> **What the exercise asks**
Use the forum excerpt on sed and awk to answer these questions.
(a) Which version of sed needs an extra semicolon in 1{N;N}?
(b) How many lines must be in the pattern space before checking starts?
(c) In the awk solution, which variable keeps the previous line?

(Reading passage)

1. BSD sed requires an extra semicolon: 1{N;N;} instead of 1{N;N}.

2. If the first and third line of the file are empty, the second line does not get an asterisk appended because we only start checking once there are four lines in the pattern space. This could be solved by adding an extra substitution into the 1{} block:

   1{N;N;s/^\(\n[^[:space:]].*\)\(\n\)$/\1*\2/}
   

   (remember the extra ; for BSD sed), but trying to cover all edge cases makes sed even less readable, especially in one-liners:

   sed '1{N;N;s/^\(\n[^[:space:]].*\)\(\n\)$/\1*\2/};N;/^abc/!s/^\(.*\n\n[^[:space:]].*\)\(\n\)$/\1*\2/;P;D' infile
   

Answer 4

alternative awk solution (single pass)

$ awk 'NR>2 && !pp && !NF {p=p"*"} 
                      NR>1{print p} 
                          {pp=length(p);p=$0} 
                       END{print p}' foo       

foo                                                                                                                   

foo                                                                                                                   
foo                                                                                                                   

foo*                                                                                                                  

foo         

Explanation: defer printing to next line for decision making, so need to keep previous line in p and state of the second previous line in pp (length zero assumed to be empty). Do the bookkeeping assignments and at the end print the last line.

(End Reading passage)
(Available data)

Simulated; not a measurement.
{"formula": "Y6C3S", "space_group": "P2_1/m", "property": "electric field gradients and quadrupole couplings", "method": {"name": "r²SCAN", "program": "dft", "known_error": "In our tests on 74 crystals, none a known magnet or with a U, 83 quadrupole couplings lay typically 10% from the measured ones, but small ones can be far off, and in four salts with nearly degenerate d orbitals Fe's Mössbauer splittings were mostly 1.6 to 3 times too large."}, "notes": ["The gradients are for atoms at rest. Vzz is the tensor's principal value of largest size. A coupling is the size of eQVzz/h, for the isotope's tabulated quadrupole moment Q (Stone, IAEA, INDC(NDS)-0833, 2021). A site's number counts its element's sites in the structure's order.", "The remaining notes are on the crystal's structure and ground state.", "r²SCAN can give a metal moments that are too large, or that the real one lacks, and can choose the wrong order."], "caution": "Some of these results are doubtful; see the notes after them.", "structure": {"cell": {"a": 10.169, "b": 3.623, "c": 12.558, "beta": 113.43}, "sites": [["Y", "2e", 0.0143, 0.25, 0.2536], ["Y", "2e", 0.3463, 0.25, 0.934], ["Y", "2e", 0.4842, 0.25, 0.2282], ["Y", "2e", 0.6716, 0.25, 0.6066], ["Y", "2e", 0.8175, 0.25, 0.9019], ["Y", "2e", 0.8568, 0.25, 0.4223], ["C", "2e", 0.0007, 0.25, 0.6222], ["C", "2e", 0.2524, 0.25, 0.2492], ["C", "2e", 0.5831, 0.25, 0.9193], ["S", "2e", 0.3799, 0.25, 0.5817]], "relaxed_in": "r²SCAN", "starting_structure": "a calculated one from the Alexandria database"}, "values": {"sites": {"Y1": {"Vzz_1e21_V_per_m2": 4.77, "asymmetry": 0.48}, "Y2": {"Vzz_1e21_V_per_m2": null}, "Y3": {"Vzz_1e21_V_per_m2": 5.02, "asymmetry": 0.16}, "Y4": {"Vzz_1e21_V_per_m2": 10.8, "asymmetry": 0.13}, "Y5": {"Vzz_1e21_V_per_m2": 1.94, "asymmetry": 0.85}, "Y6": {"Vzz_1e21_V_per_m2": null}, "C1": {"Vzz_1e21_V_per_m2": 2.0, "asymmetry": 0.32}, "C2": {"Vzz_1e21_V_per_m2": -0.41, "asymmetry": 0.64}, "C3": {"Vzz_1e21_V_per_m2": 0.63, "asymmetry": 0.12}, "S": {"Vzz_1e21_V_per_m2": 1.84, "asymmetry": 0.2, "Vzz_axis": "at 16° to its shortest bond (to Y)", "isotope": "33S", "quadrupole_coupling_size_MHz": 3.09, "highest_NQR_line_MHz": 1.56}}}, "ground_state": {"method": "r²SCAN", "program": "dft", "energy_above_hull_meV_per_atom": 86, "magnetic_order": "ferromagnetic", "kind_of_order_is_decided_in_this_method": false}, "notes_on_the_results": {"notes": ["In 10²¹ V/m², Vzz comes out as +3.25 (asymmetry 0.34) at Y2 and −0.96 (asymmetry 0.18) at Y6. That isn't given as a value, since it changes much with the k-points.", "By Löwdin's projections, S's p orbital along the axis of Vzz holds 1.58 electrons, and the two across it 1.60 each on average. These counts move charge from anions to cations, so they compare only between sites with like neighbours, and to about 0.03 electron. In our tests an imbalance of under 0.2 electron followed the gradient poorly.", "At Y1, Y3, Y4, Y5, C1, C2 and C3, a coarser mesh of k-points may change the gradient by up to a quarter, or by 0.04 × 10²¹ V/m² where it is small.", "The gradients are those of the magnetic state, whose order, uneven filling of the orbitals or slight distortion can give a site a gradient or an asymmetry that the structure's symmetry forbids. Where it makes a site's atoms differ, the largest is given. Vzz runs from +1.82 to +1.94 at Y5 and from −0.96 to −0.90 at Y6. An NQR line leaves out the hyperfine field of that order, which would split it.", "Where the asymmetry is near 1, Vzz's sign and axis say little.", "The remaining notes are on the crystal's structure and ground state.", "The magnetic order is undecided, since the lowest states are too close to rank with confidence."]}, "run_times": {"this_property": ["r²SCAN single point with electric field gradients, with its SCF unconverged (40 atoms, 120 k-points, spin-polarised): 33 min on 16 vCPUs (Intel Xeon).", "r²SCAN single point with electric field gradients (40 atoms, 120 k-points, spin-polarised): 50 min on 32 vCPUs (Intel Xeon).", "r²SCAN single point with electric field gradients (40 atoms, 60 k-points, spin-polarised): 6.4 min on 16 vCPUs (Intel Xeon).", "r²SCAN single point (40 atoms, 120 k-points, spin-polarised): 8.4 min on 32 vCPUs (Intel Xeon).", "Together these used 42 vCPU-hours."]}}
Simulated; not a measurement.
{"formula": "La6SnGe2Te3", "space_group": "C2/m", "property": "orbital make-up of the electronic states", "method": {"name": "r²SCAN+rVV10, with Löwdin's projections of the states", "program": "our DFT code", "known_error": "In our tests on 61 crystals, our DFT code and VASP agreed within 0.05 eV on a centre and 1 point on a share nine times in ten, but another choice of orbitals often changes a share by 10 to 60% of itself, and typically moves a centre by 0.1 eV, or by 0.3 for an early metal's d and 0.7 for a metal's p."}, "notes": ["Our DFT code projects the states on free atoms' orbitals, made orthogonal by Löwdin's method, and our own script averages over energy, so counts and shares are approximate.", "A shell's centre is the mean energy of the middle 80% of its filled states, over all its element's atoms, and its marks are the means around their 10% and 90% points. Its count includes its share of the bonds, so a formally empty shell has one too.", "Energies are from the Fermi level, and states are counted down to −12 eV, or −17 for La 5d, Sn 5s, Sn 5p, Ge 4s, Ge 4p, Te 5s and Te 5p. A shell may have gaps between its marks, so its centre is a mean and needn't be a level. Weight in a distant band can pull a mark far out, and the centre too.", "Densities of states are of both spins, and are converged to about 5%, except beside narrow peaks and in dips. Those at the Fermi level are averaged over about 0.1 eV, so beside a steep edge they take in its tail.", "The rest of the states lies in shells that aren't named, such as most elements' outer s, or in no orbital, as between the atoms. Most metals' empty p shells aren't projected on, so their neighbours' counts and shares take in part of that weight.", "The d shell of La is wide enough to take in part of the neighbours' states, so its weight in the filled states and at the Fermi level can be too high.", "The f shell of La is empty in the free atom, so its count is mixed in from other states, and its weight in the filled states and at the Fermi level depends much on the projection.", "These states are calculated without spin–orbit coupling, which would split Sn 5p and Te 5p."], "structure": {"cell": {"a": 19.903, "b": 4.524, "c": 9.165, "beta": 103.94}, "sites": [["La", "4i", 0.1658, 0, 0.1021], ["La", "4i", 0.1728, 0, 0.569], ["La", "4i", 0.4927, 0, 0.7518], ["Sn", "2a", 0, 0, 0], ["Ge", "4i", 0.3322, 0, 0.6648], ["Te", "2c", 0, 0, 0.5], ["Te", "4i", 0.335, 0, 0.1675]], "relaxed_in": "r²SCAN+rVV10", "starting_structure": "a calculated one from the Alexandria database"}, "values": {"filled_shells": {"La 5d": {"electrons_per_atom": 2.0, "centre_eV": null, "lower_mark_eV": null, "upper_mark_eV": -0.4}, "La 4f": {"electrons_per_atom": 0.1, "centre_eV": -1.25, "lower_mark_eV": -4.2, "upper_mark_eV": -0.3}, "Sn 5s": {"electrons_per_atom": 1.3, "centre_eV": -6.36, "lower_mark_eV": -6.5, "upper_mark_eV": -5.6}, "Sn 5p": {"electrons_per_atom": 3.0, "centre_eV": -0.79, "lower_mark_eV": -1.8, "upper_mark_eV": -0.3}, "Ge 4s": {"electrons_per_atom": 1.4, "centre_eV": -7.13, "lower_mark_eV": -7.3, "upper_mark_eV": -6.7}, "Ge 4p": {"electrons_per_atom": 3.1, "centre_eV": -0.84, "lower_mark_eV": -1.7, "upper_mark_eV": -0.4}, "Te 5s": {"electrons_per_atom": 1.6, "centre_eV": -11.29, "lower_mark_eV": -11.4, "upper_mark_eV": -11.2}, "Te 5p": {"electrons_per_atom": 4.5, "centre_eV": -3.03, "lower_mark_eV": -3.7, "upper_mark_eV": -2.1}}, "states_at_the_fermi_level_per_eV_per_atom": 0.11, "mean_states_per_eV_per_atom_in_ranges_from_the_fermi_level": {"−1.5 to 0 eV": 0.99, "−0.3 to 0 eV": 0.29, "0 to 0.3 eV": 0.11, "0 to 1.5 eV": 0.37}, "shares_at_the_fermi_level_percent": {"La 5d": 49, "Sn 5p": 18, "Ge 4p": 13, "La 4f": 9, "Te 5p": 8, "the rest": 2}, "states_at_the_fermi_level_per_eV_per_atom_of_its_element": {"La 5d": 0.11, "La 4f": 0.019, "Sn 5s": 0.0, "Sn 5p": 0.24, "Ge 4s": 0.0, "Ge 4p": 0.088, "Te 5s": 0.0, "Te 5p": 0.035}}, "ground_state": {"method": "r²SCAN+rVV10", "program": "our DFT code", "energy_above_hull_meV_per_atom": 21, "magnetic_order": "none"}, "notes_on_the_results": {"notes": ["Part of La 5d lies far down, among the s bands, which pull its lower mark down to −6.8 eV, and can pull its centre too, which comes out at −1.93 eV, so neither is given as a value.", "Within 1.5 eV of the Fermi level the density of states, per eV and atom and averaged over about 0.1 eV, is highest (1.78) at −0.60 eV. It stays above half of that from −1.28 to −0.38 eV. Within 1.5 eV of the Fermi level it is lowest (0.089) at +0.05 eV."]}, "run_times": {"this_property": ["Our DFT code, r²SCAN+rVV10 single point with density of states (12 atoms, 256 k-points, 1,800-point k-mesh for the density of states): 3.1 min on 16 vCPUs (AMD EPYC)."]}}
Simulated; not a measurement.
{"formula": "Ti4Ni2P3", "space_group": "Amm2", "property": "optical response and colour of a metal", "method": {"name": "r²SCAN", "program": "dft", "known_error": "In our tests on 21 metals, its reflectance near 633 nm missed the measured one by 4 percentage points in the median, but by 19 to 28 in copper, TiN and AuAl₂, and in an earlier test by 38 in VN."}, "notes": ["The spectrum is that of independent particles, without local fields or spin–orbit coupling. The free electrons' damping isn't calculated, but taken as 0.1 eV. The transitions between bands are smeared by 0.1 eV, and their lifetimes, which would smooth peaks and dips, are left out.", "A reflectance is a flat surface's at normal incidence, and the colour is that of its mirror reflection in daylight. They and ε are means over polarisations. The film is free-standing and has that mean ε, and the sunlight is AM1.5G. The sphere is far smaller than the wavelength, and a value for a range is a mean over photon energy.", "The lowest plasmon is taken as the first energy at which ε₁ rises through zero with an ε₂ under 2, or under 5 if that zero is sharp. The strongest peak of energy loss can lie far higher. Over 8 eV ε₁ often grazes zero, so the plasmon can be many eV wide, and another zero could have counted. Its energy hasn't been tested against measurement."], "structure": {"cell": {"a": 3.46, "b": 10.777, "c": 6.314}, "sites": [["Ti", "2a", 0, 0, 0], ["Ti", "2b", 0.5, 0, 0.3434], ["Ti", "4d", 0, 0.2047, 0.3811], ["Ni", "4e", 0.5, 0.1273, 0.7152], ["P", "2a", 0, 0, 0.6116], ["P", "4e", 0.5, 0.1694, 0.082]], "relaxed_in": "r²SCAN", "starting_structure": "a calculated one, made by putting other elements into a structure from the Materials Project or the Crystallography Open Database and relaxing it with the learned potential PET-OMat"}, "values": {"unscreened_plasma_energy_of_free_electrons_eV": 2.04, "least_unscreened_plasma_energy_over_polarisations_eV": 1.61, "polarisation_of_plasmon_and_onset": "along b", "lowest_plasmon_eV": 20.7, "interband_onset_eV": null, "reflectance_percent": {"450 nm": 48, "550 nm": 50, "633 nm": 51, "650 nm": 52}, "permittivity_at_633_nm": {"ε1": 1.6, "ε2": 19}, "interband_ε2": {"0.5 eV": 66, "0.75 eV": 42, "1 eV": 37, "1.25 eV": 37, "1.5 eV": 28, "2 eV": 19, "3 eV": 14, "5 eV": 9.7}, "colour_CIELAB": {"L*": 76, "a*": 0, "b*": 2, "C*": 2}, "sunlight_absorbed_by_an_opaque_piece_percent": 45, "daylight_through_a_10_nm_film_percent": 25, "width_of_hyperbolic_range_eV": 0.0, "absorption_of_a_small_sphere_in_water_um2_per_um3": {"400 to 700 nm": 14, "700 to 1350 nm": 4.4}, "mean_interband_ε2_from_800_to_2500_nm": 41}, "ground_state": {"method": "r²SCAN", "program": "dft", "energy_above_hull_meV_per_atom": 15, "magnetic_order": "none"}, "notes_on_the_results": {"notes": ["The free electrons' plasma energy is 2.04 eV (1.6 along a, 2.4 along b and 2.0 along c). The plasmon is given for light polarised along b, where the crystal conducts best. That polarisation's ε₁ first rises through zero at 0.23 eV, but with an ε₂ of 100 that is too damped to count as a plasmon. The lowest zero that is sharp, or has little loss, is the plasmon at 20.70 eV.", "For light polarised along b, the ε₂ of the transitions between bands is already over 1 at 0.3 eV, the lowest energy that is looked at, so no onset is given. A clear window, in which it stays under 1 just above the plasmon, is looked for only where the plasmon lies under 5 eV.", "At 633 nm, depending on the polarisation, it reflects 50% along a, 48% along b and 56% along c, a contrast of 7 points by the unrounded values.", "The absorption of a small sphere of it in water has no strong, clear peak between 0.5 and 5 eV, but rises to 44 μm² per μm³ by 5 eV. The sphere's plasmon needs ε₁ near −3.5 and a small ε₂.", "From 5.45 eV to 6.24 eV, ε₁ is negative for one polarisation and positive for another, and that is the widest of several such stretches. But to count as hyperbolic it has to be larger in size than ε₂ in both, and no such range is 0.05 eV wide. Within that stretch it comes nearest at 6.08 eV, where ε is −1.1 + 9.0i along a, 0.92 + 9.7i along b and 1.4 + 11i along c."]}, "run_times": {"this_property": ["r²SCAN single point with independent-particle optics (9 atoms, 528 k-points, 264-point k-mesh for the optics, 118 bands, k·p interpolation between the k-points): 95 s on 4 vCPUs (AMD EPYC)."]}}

(End Available data)
(Available data)

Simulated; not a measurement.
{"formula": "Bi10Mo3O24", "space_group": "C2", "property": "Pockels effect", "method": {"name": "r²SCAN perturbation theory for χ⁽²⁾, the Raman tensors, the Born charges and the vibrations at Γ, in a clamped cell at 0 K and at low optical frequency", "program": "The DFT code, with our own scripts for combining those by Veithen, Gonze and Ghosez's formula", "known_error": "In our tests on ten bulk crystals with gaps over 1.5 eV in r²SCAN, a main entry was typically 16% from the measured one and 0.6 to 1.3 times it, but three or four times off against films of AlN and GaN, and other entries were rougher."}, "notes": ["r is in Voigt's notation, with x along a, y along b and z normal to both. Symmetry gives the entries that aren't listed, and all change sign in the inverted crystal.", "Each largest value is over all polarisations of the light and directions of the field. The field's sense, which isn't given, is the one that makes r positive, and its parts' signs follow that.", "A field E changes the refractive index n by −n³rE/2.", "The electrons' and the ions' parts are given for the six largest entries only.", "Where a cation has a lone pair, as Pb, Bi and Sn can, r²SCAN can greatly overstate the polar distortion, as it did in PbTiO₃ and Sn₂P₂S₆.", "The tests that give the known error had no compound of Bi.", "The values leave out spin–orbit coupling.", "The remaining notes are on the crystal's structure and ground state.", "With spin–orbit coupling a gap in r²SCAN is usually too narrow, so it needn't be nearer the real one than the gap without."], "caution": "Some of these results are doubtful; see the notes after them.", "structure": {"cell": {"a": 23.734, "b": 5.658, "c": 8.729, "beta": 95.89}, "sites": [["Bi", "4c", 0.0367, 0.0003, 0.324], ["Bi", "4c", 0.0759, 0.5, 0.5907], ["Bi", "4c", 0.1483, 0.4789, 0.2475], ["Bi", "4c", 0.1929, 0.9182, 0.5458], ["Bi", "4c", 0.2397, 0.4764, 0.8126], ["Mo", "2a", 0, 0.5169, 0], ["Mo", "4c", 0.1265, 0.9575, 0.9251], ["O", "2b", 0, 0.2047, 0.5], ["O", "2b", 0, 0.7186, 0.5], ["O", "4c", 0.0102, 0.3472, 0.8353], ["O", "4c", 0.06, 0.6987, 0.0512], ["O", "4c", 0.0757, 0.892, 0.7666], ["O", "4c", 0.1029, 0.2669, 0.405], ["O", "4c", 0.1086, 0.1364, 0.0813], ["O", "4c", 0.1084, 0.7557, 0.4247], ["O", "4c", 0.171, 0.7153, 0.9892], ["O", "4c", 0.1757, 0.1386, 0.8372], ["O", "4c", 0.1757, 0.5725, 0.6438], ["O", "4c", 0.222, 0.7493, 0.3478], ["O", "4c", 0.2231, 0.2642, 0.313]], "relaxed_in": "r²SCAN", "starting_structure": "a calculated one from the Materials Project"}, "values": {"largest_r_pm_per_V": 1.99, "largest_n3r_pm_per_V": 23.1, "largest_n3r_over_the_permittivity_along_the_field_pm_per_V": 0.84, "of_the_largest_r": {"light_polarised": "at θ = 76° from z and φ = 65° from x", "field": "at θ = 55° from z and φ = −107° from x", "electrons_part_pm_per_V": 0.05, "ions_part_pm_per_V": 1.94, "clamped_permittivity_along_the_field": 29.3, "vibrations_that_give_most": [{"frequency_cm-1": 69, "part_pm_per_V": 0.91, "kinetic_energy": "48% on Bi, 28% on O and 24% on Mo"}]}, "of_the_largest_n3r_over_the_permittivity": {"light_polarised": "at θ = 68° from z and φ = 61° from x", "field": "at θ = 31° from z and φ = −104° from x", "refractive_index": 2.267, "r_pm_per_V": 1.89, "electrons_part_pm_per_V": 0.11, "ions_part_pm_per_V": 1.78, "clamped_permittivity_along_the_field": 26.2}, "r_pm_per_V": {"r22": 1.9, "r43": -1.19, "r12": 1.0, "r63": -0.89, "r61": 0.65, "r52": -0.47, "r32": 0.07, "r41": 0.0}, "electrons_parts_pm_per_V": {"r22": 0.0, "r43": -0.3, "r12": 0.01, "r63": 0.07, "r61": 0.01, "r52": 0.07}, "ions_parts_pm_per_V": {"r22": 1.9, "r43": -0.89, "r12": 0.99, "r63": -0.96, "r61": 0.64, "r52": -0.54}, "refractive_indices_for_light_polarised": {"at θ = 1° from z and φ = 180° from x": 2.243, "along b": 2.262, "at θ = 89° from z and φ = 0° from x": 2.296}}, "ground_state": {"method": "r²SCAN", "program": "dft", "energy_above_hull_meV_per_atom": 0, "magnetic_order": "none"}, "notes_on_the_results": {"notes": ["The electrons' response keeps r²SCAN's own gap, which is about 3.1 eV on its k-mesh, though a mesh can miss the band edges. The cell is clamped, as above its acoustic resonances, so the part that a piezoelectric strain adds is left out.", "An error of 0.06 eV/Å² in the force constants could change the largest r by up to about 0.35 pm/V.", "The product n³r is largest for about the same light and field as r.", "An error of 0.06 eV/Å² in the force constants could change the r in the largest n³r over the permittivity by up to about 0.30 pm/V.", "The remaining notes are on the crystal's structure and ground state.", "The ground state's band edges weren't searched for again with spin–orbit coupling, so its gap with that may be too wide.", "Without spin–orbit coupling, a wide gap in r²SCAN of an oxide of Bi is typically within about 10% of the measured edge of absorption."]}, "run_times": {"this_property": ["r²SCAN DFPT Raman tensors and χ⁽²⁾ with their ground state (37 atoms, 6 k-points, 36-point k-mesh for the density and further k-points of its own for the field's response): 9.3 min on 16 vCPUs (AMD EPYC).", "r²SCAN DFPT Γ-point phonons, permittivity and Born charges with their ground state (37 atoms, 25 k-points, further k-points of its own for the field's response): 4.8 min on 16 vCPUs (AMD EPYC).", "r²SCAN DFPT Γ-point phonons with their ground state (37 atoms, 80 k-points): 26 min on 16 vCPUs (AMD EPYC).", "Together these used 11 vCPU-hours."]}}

(End Available data)

> **Result of the exercise**
(a) BSD sed needs the extra semicolon.
(b) There must be four lines in the pattern space.
(c) The variable p keeps the previous line.